In linked lists in particular, when you can have an arbitrary number of elements, being able to flexibly allocate memory as needed on the heap is a requirement. Thus, you're pretty much forced to using pointers to manage the structure of your list.

And as was stated, you also must let the OS know that you're done with the memory block so that it can be recycled to some other process, so remember to "delete" your "new"ed pointers and "free" your "malloc"ed memory areas.

Npl
May 6th, 2008, 06:35 PM
Doing a quick search on google yielded that tutorial: http://gd.tuwien.ac.at/languages/c/programming-bbrown/c_086.htm. If you follow the next 7-8 pages you will find hints and even full sources on how you do a linked list with dynamic memory allocation.

(I dont wanna know how much time I couldve saved if there was something remotly similar to todays internet 15 years ago)

Mickeysofine1972
May 6th, 2008, 07:11 PM
Also, you shouldn't be using **p anyway with C or C++ as the linked list stores the next item in the *next pointer within the struct.

By saying **p your saying that its a pointer to another pointer or even a pointer to an array of pointers (*p[]) this is bad because all you have to do is get your indexing logic wrong and boom! yet another segfault!

My advise is keep it simple and only use *p to point to the struct and them use the *next inside to walk through your list; <== OMG I even punctuate in C! :lolflag:

Mike

Can+~
May 6th, 2008, 07:33 PM
When you got an existing block associated to a variable, say:


int a = 2;

It will reserve a space of memory for it. And create pointers this way:


int *ptr_a;

It will also reserve some memory for the pointer. You can access the pointer of that variable with:


ptr_a = &a;

This works, it's easy to do, but, it doesn't work inside the local scope. You can pass a pointer of a variable to a function, and it will operate over the pointed variable. But, if you want to create a pointer inside a function, and return it, you'll get an error, since, variables created inside a function die when the function ends, therefore, you can't point to a variable which will die. I know there might be better explanations for this, but you get the idea, you can't point to a local variable.

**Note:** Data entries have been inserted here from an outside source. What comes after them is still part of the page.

First-principles data

We ran r²SCAN on monoclinic InGa3N3As [Cm, no. 8] ((010) biaxial strain, ε = +3%) and found that its density of states within about 0.2 eV of the Fermi level is 0.080 states/eV per atom, its energy relative to the unstrained cell is 20.97 meV/atom and its mean in-plane stress, positive in tension is 7.224 GPa.
We ran SevenNet-l3i5 (machine-learned potential) on rhombohedral CuHfAs2 [R-3m, no. 166] (remark: doubtful: it relaxed to a cell whose proportions differ from the given one's by over 8%) and found that its formation energy is -0.38 eV/atom.
We ran SCAN+rVV10 on tetragonal Rh2AgIn [P4/mmm, no. 123] (same cell size and shape as Rh2ZnIn) and found that its density of states within about 0.2 eV of the Fermi level is 0.847 states/eV per atom and its mean Fermi velocity is 3.846 10⁵ m/s.
When orthorhombic Zr2AuB2 [Cmmm, no. 65] is calculated with GGA-PBEsol, the longitudinal speed of sound in a polycrystal is 5.362 km/s, the transverse speed of sound in a polycrystal is 2.811 km/s and the elastic Debye temperature is 389.2 K.
When tetragonal tetrapalladium sulfide [P-421c, no. 114] (+2.4% [100] uniaxial strain) is calculated with r²SCAN, the density of states within about 0.2 eV of the Fermi level is 0.512 states/eV per atom, the energy relative to the unstrained cell is 3.510 meV/atom and the uniaxial stress, positive in tension is 3.121 GPa.
We ran r²SCAN on rhombohedral Ba2AuO2Cl [R-3m, no. 166] (remark: doubtful) and found that its hole mass (harmonic mean over directions) is 4.508 m_e.
When tetragonal MgZnCuInS4 [I-4, no. 82] is calculated with GGA-PBEsol, the longitudinal speed of sound in a polycrystal is 5.149 km/s, the transverse speed of sound in a polycrystal is 2.518 km/s and the elastic Debye temperature is 306.2 K.
When rhombohedral RbBrCl2 [R-3m, no. 166] is calculated with LDA, the bulk modulus is 20 GPa.
When tetragonal CuYTe2 [I-42d, no. 122] (same cell size and shape as CuInTe2) is calculated with r²SCAN, the calculated band gap is 1.25 eV. Measurements on unstrained CuYTe2 (low-temperature trigonal, P-3m1) find a band gap of 0.6 eV (ceramic).
We ran r²SCAN on monoclinic Mg2TiGeO6 [C2/m, no. 12] and found that its volume is 9.4 Å³/atom.
When tetragonal IrPt4Al5 [P4/m, no. 83] is calculated with LDA+SOC, the calculated band gap is 0.00 eV.
We ran AM05 on rhombohedral YTl2InCl6 [R3, no. 146] and found that its calculated band gap is 3.54 eV.
When rhombohedral BaPt2In [R-3m, no. 166] is calculated with LDA, the formation energy is -0.64 eV/atom.
We ran GGA-PBEsol on hexagonal CaZnGe [P63mc, no. 186] (under 0.5 GPa pressure) (remark: without LO-TO splitting) and found that its highest zone-center phonon frequency is 245 cm-1.
We ran GGA-PBEsol on orthorhombic ScIn2N3 [Imm2, no. 44] (remark: doubtful) and found that its static dielectric constant is 12.6.
We ran HSE on hexagonal yttrium monoxide [P63/mmc, no. 194] and found that its volume is 13.9 Å³/atom.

That's why you use malloc, it saves a space of memory, of a specified size, and returns the pointer to it, and you do a CAST to the type you want. This reserver memory won't go free as function ends, in fact, it won't go free unless you specify it to go free.


typedef struct NODE
{
int value;
struct NODE *__next__; // Looks pythonish, but that's just me.
}node;

node *newNode()
{
node *nnode = (node*)malloc(sizeof(node));
nnode->value = 0;
nnode->__next__ = NULL;
return nnode;
}

I'm not sure that making linked lists is the best way to start with pointers, there are other simple examples, like this one:


void square(int *value)
{
*value *= *value;
}

int main()
{
int x=5;
printf("value1: %d\n", x);
square(&x);
printf("value2: %d\n", x);

return 0;
}

This passes the reference to the variable x (which holds 5) to the square function. You may notice that square does not return anything, it uses the value inside x and edits it on place.